Railroads that are revenue adequate and earn their cost of capital should not be punished by capping their shipping rates, which would discourage the substantial and mostly private investment in the nation’s critical rail transportation infrastructure, CSX Executive Vice President and CFO Fredrik Eliasson told the Surface Transportation Board at a July 22 hearing.
“Revenue adequacy should be a benchmark of railroad health, and not a tool for re-regulation,” Eliasson said. “To apply revenue adequacy to companies in competitive markets as a rationale to cap rates is to diminish incentives to aspire to innovation, efficiency and quality service.

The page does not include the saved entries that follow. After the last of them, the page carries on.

Compound; Space group; Functional; K_0 [GPa]
MnSiP₅; P1̄; DFT (r2SCAN); 128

{"formula": "Cs₂TaBrI₅", "sg": "I4mm, no. 107", "case": "selenium atom occupying a bromine lattice site (SeBr), 1 in every 4 substituted", "xc": "DFT (PBEsol)", "near-Fermi-level density of states (DOS, window half-width ≈ 0.4 eV) [states/eV per atom]": 0.619}
{"formula": "ZnVO3", "sg": "Cmcm", "case": "(010) surface, 20.3 Å film", "xc": "hybrid DFT (HSE06)", "surface energy per unit area [J/m2]": 0.72}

{"compound": "Fe2In2SbTe3", "space_group": "Imm2, No. 44", "method": "PET-OMat-S (machine-learned potential)", "ΔEf [eV per atom]": 0.12}
{"compound": "intermetallic FeRhPt", "space_group": "I4mm, No. 107", "method": "GGA-PBEsol", "remark": "not the ground state", "ΔEf [eV per atom]": -0.09}
{"compound": "BaFLiSe", "space_group": "P4/nmm, No. 129", "method": "r²SCAN", "ΔEf [eV per atom]": -2.76}
{"compound": "intermetallic MgTiAg4", "space_group": "Cmmm, No. 65", "method": "SevenNet-0 (machine-learned potential)", "ΔEf [eV per atom]": -0.04}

DFT results

At the PET-OMat-S (machine-learned potential) level, RbPrS2 (R-3m, rhombohedral) shows a volume of 30.3 Å³ per atom. In experiments on it, the volume is 29.44 Å³/atom (293 K, diffraction). At the PBEsol level, Cr3Re4 (I4/mmm) shows a volume of 13.2 Å³ per atom. At the HSE06+D3 level, osmium tetraoxide (I-42m, tetragonal) shows a volume of 17.7 Å³ per atom. Measurements on OsO4 (C2) find a volume of 16.43 Å³/atom (diffraction). According to PBEsol, Ga5Al3N6As2 (Cm, monoclinic) has a volume of 13.4 Å³ per atom. At the r2SCAN level, Pb2MgSbP (Cmc2_1, orthorhombic) shows a volume of 28.6 Å³ per atom. At the r2SCAN level, Ag2Al (Pmmn, orthorhombic) (-1.5% isotropic strain within the (001) plane) shows a volume of 16.4 Å³ per atom. At the PBEsol level, InBN2 (R3m, rhombohedral) shows a volume of 10.4 Å³ per atom. According to HSE06, RbSeO2F (P2_1/m, monoclinic) (+1.6% isotropic strain within the (001) plane) has a volume of 21.8 Å³ per atom. According to BEEF-vdW, AlB2N2P (P3m1) has a volume of 9.6 Å³ per atom. According to r2SCAN+rVV10, Pt3ZrTeSe7 (P3m1, trigonal) (pressurized to 1 GPa) has a volume of 22.3 Å³ per atom. At the PBEsol level, BaRu2Ga5 (Immm, orthorhombic) (-0.5% isotropic strain within the (001) plane) shows a volume of 19.1 Å³ per atom. According to LAK, Pt2Si3 (P6_3/mmc, hexagonal) has a volume of 16.1 Å³ per atom.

DFT results

HfSe2 (R-3m); PET-MAD-S 1.6+D3(BJ) (machine-learned potential); bulk modulus 34 GPa
MoCo5 (P-62m); EAM (force field); bulk modulus 170 GPa
Zr4Os (P-1); DFT-r2SCAN; bulk modulus 115 GPa
Ba2Ga2O5 (C2/m); MACE-MPA-0 (machine-learned potential); bulk modulus 83 GPa
In2Al5GaP6Sb2 (Pm); PET-OMAD-S (machine-learned potential); bulk modulus 68 GPa
Ti7Co6 (R-3m); EAM (force field) (remark: doubtful: it relaxed to a cell whose proportions differ from the given one's by over 8%); bulk modulus 139 GPa
SrCaGe4O10 (P1); MACE-MPA-0 (machine-learned potential); bulk modulus 127 GPa
Ti2Mn3Si (P6_3/mmc); PET-OMat-S (machine-learned potential); bulk modulus 188 GPa
IrRhZnGa (F-43m); PET-OMat-S (machine-learned potential); bulk modulus 196 GPa
Mn5FeCo6 (Cmmm); PET-OMat-S (machine-learned potential); bulk modulus 145 GPa
HfTaFe4 (F-43m); MACE-MPA-0 (machine-learned potential); bulk modulus 181 GPa
Rh5CoAl4 (P4/mmm); DFT-r2SCAN; bulk modulus 210 GPa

Calculated properties

DFT-PBEsol gives a S(i)^0 center in Sn2CdPb2S5 (space group C2/m) (pure-element reservoirs, 30-atom supercell) an energy of formation of 0.9 eV.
crystal & symmetry & case & theory & remark & result \\
\hline
Ba3Sr3Ir3Al2Ga & Cm & +1.6% uniaxial strain along [010], other dimensions held & LDA & - & near-Fermi-level density of states (DOS, window half-width ≈ 0.4 eV) 0.841 states/eV per atom \\
Co3PtCu4 & P2/m & - & OFR2 & doubtful: it includes the strain energy of another functional's geometry & formation enthalpy 0.09 eV/atom \\
Ti2Pt3Ni3 & Pmmm & - & r2SCAN & - & d$_{max}$ from Pt to its first coordination shell 2.729 Å \\
Al$_{3}$CuAs$_{2}$S$_{2}$ & P-4m2 & - & r2SCAN & - & V/N 20.5 Å^3/atom \\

Railroads today are healthier and benefits are flowing to customers, shareholders, employees and the communities we serve. Let’s keep it that way.”
Eliasson urged the Board to promote re-investment in locomotives, freight cars, terminals, and tracks, and to make railroads more attractive to shareholders, “who own the publicly traded companies and invest in them with the expectation of a competitive return,” he stressed.
“The Staggers Act that partially deregulated railroads in 1980 balanced regulation and free market incentives, which gave U.S. railroads the ability to re-invest and today are the envy of the world,” Eliasson said.” At the same time, shipping rates on an inflation-adjusted basis declined. That makes rail attractive to customers and policy makers, who see public benefits in converting freight from congested highways to fuel-efficient rail.”
The STB annually evaluates railroad revenue adequacy, defined as the ability to earn a return equal to the industry’s average cost of capital. Eliasson said the STB needs to to consider “four pillars” of any revenue adequacy policy:
• “Measure progress, don’t constrain it: Any regulatory policy that employs revenue adequacy should view it as a barometer of industry health and regulatory policy success—not an arbitrary basis to limit pricing and investment.
• “Address replacement cost imperative: Value rail assets on the basis of what it would cost to replace them, not their depreciated value.” Eliasson cited a Mississippi rail bridge, built in 1967 and valued at $2 million, that cost CSX more than $75 million to replace when destroyed by Hurricane Katrina in 2005.
• “Promote differential pricing: Preserve railroads’ ability to price based on the marketplace value of service, which all successful businesses do.
• “Ensure free market results to foster re-investment: CSX has devoted an average of 60% of its discretionary cash to infrastructure and equipment upgrades over the past 10 years to support freight movement from U.S. manufacturers to consumers here and abroad.”
The pillars “form the underpinnings of any successful business,” Eliasson said. “Absent any of the four, we cannot be successful. It is our contention that any sound regulatory policy must incorporate these pillars.”